The home is made up of two joined-up flats in a Victorian mansion block in north London. There is a living room, study, music room, three bedrooms and a family bathroom on the ground floor. Downstairs is the kitchen-diner, a pantry, a further bathroom and an artist’s studio.
This eccentric home is a magical warren where intrigue and whimsy peep from every corner, in arrangements as deftly drawn as the drawings on the walls. But here, eccentric doesn’t mean crazy clutter. The interior style is as much about what’s left out as what draws the eye in.
The home is dubbed Hamsterville by family because of its circuitous layout and disorientating shifts of level. There’s a run of bedrooms off a long corridor, while on the other side of the house there’s a studio created from what had been a cake-slice of courtyard. Eating goes on in the adjoining room marked EAT, beneath a super-scaled pair of Sarah Stockbridge lips, and the downstairs bathroom is a dark affair, finished in black leather and verdigris-pitted brass.
The worktops and door front are made from old cherry wood chemistry lab worktops, complete with Bunsen burner holes. A skinny pantry room next to the kitchen means surfaces stay uncluttered.
A vintage cabinet just outside the kitchen and pantry works for family storage. The Rory Doner alphabet tiles include F for Fish on a Fag Break and S for Skeleton With Stole and Super Shiny Shoes.
This home is full of booty that’s been salvaged, customised or bartered. The sofa and chairs are vintage Liberty, recovered in satin. A ‘cabinet of curiosities’ in the corner is home to random objects of beauty or intrigue.
The sofa was originally spotted at an exhibition. It’s got a great curved back – perfect for watching films together. The faux pug has become part of the family.
The glass-roofed studio occupies the old courtyard. In the Seventies the building was squatted by anarchists, so this was where a young John Lydon would step out for a smoke.
The owner stockpiles vintage frames, waiting for just the right drawing or object to suggest itself.

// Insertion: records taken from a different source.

A fitted model's guesses for known or invented materials.

At the ML-QSGW level, PtCdN₂ in Pna2₁ shows an estimated band gap of 1.33 eV.
According to ML-GGA-PBEsol, CoMn₂YGe₂P₂ in Amm2 has a phonon-limited resistivity at 300 K of 94 μΩ cm.
According to ML-HSE06, MnN₂·2H₂O in C2/m has an electronic permittivity of 3.76.
At the ML-r²SCAN level, ScGe₂ in P6₂22 shows a mean linear thermal expansion at 300 K of 15.3 ppm/K.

Within ML-r²SCAN with HSE06 band edges, boron replacing carbon (B_C) in orthorhombic BaCH4 in Pnma (remark: further charges may be stable) is found to have a charge-state transition level (−1/0) referenced to the VBM of 2.05 eV.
{"formula": "β-(AlₓIn₁₋ₓ)₂O₃ (x = 0.75)/β-(AlₓGa₁₋ₓ)₂O₃ (x = 0.25) heterojunction (substrate: β-Al₁.₅In₀.₂₅Ga₀.₂₅O₃(001))", "xc": "an ML model of a dielectric-dependent hybrid with spin–orbit coupling", "remark": "this method failed a lab check", "band offset CBM(second layer) − CBM(first layer) [eV]": -0.36}
{"formula": "BaZr0.25Hf0.75O3/PbZr0.75Sn0.25O3 on Ba0.5Sr0.5HfO3(001)", "xc": "an ML model of a dielectric-dependent hybrid with spin–orbit coupling", "remark": "this method failed a lab check", "band offset CBM(second layer) − CBM(first layer) [eV]": -1.20}
{"formula": "LaGaO₃/LaₓBi₁₋ₓLuO₃ (x = 0.5) heterojunction (substrate: SrTiO₃(001))", "xc": "an ML model of a dielectric-dependent hybrid with spin–orbit coupling", "remark": "this method failed a lab check", "band offset CBM(second layer) − CBM(first layer) [eV]": -0.73}
{"formula": "KNb0.5Sb0.5O3/Sr0.5Pb0.5TiO3 on BaTiO3(001)", "xc": "an ML model of a dielectric-dependent hybrid with spin–orbit coupling", "remark": "this method failed a lab check", "band offset CBM(second layer) − CBM(first layer) [eV]": -0.55}
{"formula": "BaₓCa₁₋ₓHfO₃ (x = 0.5)/BaHfₓTi₁₋ₓO₃ (x = 0.75) heterojunction (substrate: K₀.₅Ag₀.₅TaO₃(001))", "xc": "an ML model of a dielectric-dependent hybrid with spin–orbit coupling", "remark": "this method failed a lab check", "band offset CBM(second layer) − CBM(first layer) [eV]": -1.30}
{"formula": "β-AlInₓGa₁₋ₓO₃ (x = 0.5)/β-AlₓIn₁₋ₓGaO₃ (x = 0.5) heterojunction (substrate: β-Ga₂O₃(−201))", "xc": "an ML model of a dielectric-dependent hybrid with spin–orbit coupling", "remark": "this method failed a lab check", "band offset CBM(second layer) − CBM(first layer) [eV]": -0.20}
{"formula": "KTaO3/PbHfO3 on CaHfO3(001)", "xc": "an ML model of a dielectric-dependent hybrid with spin–orbit coupling", "remark": "this method failed a lab check", "band offset CBM(second layer) − CBM(first layer) [eV]": 0.33}
{"formula": "Sr₀.₅Pb₀.₅Hf₀.₂₅Ge₀.₇₅O₃/YAlₓIn₁₋ₓO₃ (x = 0.75) heterojunction (substrate: Sr₀.₅Pb₀.₅Hf₀.₂₅Ge₀.₇₅O₃(001))", "xc": "an ML model of a dielectric-dependent hybrid with spin–orbit coupling", "remark": "this method failed a lab check", "band offset CBM(second layer) − CBM(first layer) [eV]": 2.49}
{"formula": "β-(AlₓIn₁₋ₓ)₂O₃ (x = 0.75)/β-AlₓIn₁₋ₓGaO₃ (x = 0.5) heterojunction (substrate: β-Al₀.₂₅Ga₁.₇₅O₃(010))", "xc": "an ML model of a dielectric-dependent hybrid with spin–orbit coupling", "remark": "this method failed a lab check", "band offset CBM(second layer) − CBM(first layer) [eV]": -0.93}
{"formula": "LaScO₃/PbSnO₃ heterojunction (substrate: KTaO₃(001))", "xc": "an ML model of a dielectric-dependent hybrid with spin–orbit coupling", "remark": "this method failed a lab check", "band offset CBM(second layer) − CBM(first layer) [eV]": -2.60}
{"formula": "KNbO₃/LaₓBi₁₋ₓInO₃ (x = 0.5) heterojunction (substrate: SrHfO₃(001))", "xc": "an ML model of a dielectric-dependent hybrid with spin–orbit coupling", "remark": "this method failed a lab check", "band offset CBM(second layer) − CBM(first layer) [eV]": 1.68}
{"formula": "SrTiO₃/Ba₀.₅Pb₀.₅Hf₀.₇₅Ti₀.₂₅O₃ heterojunction (substrate: K₀.₅Ag₀.₅NbO₃(001))", "xc": "an ML model of a dielectric-dependent hybrid with spin–orbit coupling", "remark": "this method failed a lab check", "band offset CBM(second layer) − CBM(first layer) [eV]": 0.62}
{"formula": "KNbₓSb₁₋ₓO₃ (x = 0.5)/AgTaO₃ heterojunction (substrate: SrSnO₃(001))", "xc": "an ML model of a dielectric-dependent hybrid with spin–orbit coupling", "remark": "this method failed a lab check", "band offset CBM(second layer) − CBM(first layer) [eV]": -0.19}
{"formula": "β-Al₁.₂₅In₀.₅Ga₀.₂₅O₃/β-(AlₓGa₁₋ₓ)₂O₃ (x = 0.375) heterojunction (substrate: β-Al₀.₂₅Ga₁.₇₅O₃(−201))", "xc": "an ML model of a dielectric-dependent hybrid with spin–orbit coupling", "remark": "this method failed a lab check", "band offset CBM(second layer) − CBM(first layer) [eV]": 0.00}
{"formula": "BaₓPb₁₋ₓHfO₃ (x = 0.5)/PbSnO₃ heterojunction (substrate: SrSnO₃(001))", "xc": "an ML model of a dielectric-dependent hybrid with spin–orbit coupling", "remark": "this method failed a lab check", "band offset CBM(second layer) − CBM(first layer) [eV]": -1.11}
{"formula": "KTaₓSb₁₋ₓO₃ (x = 0.5)/PbHfₓTi₁₋ₓO₃ (x = 0.5) heterojunction (substrate: GdScO₃(001))", "xc": "an ML model of a dielectric-dependent hybrid with spin–orbit coupling", "remark": "this method failed a lab check", "band offset CBM(second layer) − CBM(first layer) [eV]": -0.46}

Crystal, Symmetry, Case, Method, Remark, Result
La3NaAl3Ge2, "P-62m, hexagonal", -, ML-DFT-r2SCAN, -, rms electron group velocity at E_F 3.41 ×10⁵ m/s
Ag2Nb4O11, "R-3c, rhombohedral", Ag on the Nb site (Ag(Nb)), ML-DD-RSH-CAM, further charges may be stable, (0/-1) thermodynamic transition level below the conduction band edge 2.86 eV
Y3Ag2Zn2, "C2/m, monoclinic", -, ML-DFT-r2SCAN, -, imaginary part of the dielectric constant at a wavelength of 633 nm 11.6
NiBe16Sn7Ge8As32, "P-4, tetragonal", -, ML-DFT-r2SCAN, -, average volume per atom 20.7 Å3/atom
Hf2TaC, "P63/mmc, hexagonal", -, ML-DFT-r2SCAN, -, lowest-energy plasmon 19.2 eV
Hf8Ga3TeP4, "P4/mmm, tetragonal", -, ML-DFT-r2SCAN, -, energy of cohesion 5.64 eV per atom
CrPt4Cu3, "I4/mmm, tetragonal", -, ML-DFT-r2SCAN, -, Debye temperature 314 K
Ag6Ge2O7, "P21, monoclinic", -, ML-DFT-r2SCAN, -, average sound velocity 1.66 km s⁻¹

This study is a real artist’s retreat and it’s where the artist’s earliest designs still hang, along with family mementoes. Lots of the drawings started as little joke doodles: an ant with a hammer, who is trying to break his way out of a tiny frame, or a frog eyeing up the fly trapped in the next frame along.
There’s a whole library of vintage frames in every shape and size; tall ones, long ones, gold ones, thin ones…

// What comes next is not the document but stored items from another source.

# Machine-learning estimates

[ML-DFT (r2SCAN)] ScIrPt₂ in P4/mmm, No. 123: formation energy = -0.95 eV per atom
[ML-DFT (r2SCAN)] LiZr2Co4Pd2In3 in Immm: shear modulus = 64 GPa
[ML-DFT (r2SCAN)] ZrOsGe3 in I4mm, neutral Zr vacancy, Zr-rich: formation energy = 2.82 eV
[ML-r2SCAN+rVV10] CrNb4V2SiO20 in Pm: hole mass = 3.8 m_e
[ML-r2SCAN+rVV10] TaGa in P4/mmm, No. 123: shear modulus = 75 GPa
[ML-DFT (r2SCAN)] amorphous SiO₂/HfO₂ interface modified by an oxide layer of 75 at.% Pr and 25 at.% Mg on a cation basis (remark: a learned potential made the glass; this method failed a lab check; the HfO2 is largely crystalline): threshold shift = -0.567 V
[ML-hybrid DFT (HSE06)] FrZn₄P₃(101) surface in Pc, No. 7, from the bulk band edges: ionization potential = 3.75 eV
[ML-r2SCAN+U] K₂FeTiO₆ in P3m1, No. 156: predicted band gap = 0.77 eV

Neural-network predictions (not first-principles results)

Crystal; Functional; Remark; Valence band step from the substrate to the film [eV]
LaOF (001) [P4/nmm]/BeO (112̄0) [P6₃mc], fit 2; ML-r2SCAN+rVV10 with HSE06 band edges; -; 0.67
PbTiO₃ (100) [Pm3̄m]/NiGe₃As₄ (100) [I4̄2m]; ML-r2SCAN+rVV10 with HSE06 band edges; -; -1.66
Cu₂ZnGeSe₄ (001) [I4̄2m]/GeTe (110) [Fm3̄m], fit 4; ML-r2SCAN+rVV10 with HSE06 band edges; -; -0.37
Fm-3m PbSe(111) on P4/nmm LaOF(100); ML-r2SCAN+rVV10 with HSE06 band edges; -; 2.78
BaMgF₄ (010) [Cmc2₁]/InAs (110) [F4̄3m]; ML-r2SCAN+rVV10 with HSE06 band edges; -; -5.70
Pbcn MgTe2O5(001) on P-3m1 SrMg2As2(0001); ML-r2SCAN+rVV10 with HSE06 band edges; -; -1.41
LaCuOSe (101) [P4/nmm]/Cu₃NbSe₄ (110) [P4̄3m]; ML-r2SCAN+rVV10 with HSE06 band edges; -; 0.57
MgGeP₂ (001) [I4̄2d]/GaP (110) [F4̄3m]; ML-r2SCAN+rVV10 with HSE06 band edges; -; -0.17
BaZrO₃ (110) [Pm3̄m]/AlInP₂ (001) [P4̄m2] [zincblende (100)]; ML-r2SCAN+rVV10 with HSE06 band edges; -; -2.74
ZnTiO₃ (0001) [R3̄]/AlAs (110) [F4̄3m]; ML-r2SCAN+rVV10 with HSE06 band edges; -; -2.75
Fm-3m NaCl(110) on P212121 Ag2SiO3(001); ML-r2SCAN+rVV10 with HSE06 band edges; -; -2.05
InGaZnO₄ (112̄0) [R3m]/Cu₂ZnSiS₄ (010) [Pmn2₁]; ML-r2SCAN+rVV10 with HSE06 band edges; -; -1.63
HfS₃ (001) [P2₁/m]/YAlO₃ (001) [Pnma], fit 3; ML-r2SCAN+rVV10 with HSE06 band edges; -; 0.61
LuNbO₄ (110) [C2/c]/Si₂CN₄ (100) [Aea2]; ML-r2SCAN+rVV10 with HSE06 band edges; -; -1.06
Rb₂S (110) [Fm3̄m]/SrSnO₃ (001) [Pnma]; ML-r2SCAN+rVV10 with HSE06 band edges; -; 1.46
KBr (100) [Fm3̄m]/KCuO₂ (010) [Cmcm]; ML-r2SCAN+rVV10 with HSE06 band edges; -; -1.10
SrN₆ (001) [Fddd]/BAs (111)B [F4̄3m]; ML-r2SCAN+rVV10 with HSE06 band edges; -; -2.67
BaMg₂P₂ (101̄1) [P3̄m1]/MgSe (100) [Fm3̄m]; ML-r2SCAN+rVV10 with HSE06 band edges; -; 0.61
BeSe (110) [F4̄3m]/NdOBr (001) [P4/nmm]; ML-r2SCAN+rVV10 with HSE06 band edges; 4f levels left out; 1.36
CdSe (100) [F4̄3m]/BaTiO₃ (110) [P4mm], fit 2; ML-r2SCAN+rVV10 with HSE06 band edges; -; 1.77
GeSb₂Te₄ (0001) [R3̄m]/MnPS₃ (001) [C2/m]; ML-r2SCAN+rVV10 with HSE06 band edges; -; 2.10
KMgF₃ (100) [Pm3̄m]/TiCoSb (110) [F4̄3m]; ML-r2SCAN+rVV10 with HSE06 band edges; -; -5.88
PbZrO₃ (001) [Pbam]/Cs₂S₃ (010) [Cmc2₁]; ML-r2SCAN+rVV10 with HSE06 band edges; -; -0.79
Fm-3m Rb2Se(110) on P-3m1 SnS2(0001); ML-r2SCAN+rVV10 with HSE06 band edges; -; 1.65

A hallway runs the length of the ‘sleepy side’ of the house, adorned with hibernating woodland creatures made from fabric.
Bedrooms peel off a long corridor, once a separate flat and now ‘the sleepy side’ of the house.
Enter the dark side, where black gloss and leather are set against verdigris brassware.
The basin set in a stone slab cut by a local grave stone maker.
The hallway and stairs is the point where the two flats join, with flooring clad in York stone and a wrought iron bannister added in.
This bed is genius – it looks like leather straps, but is made from iron. The chandelier was bought in Amsterdam.
The bathroom overlooks a walled garden and the sounds of local primary school children come floating over at play times.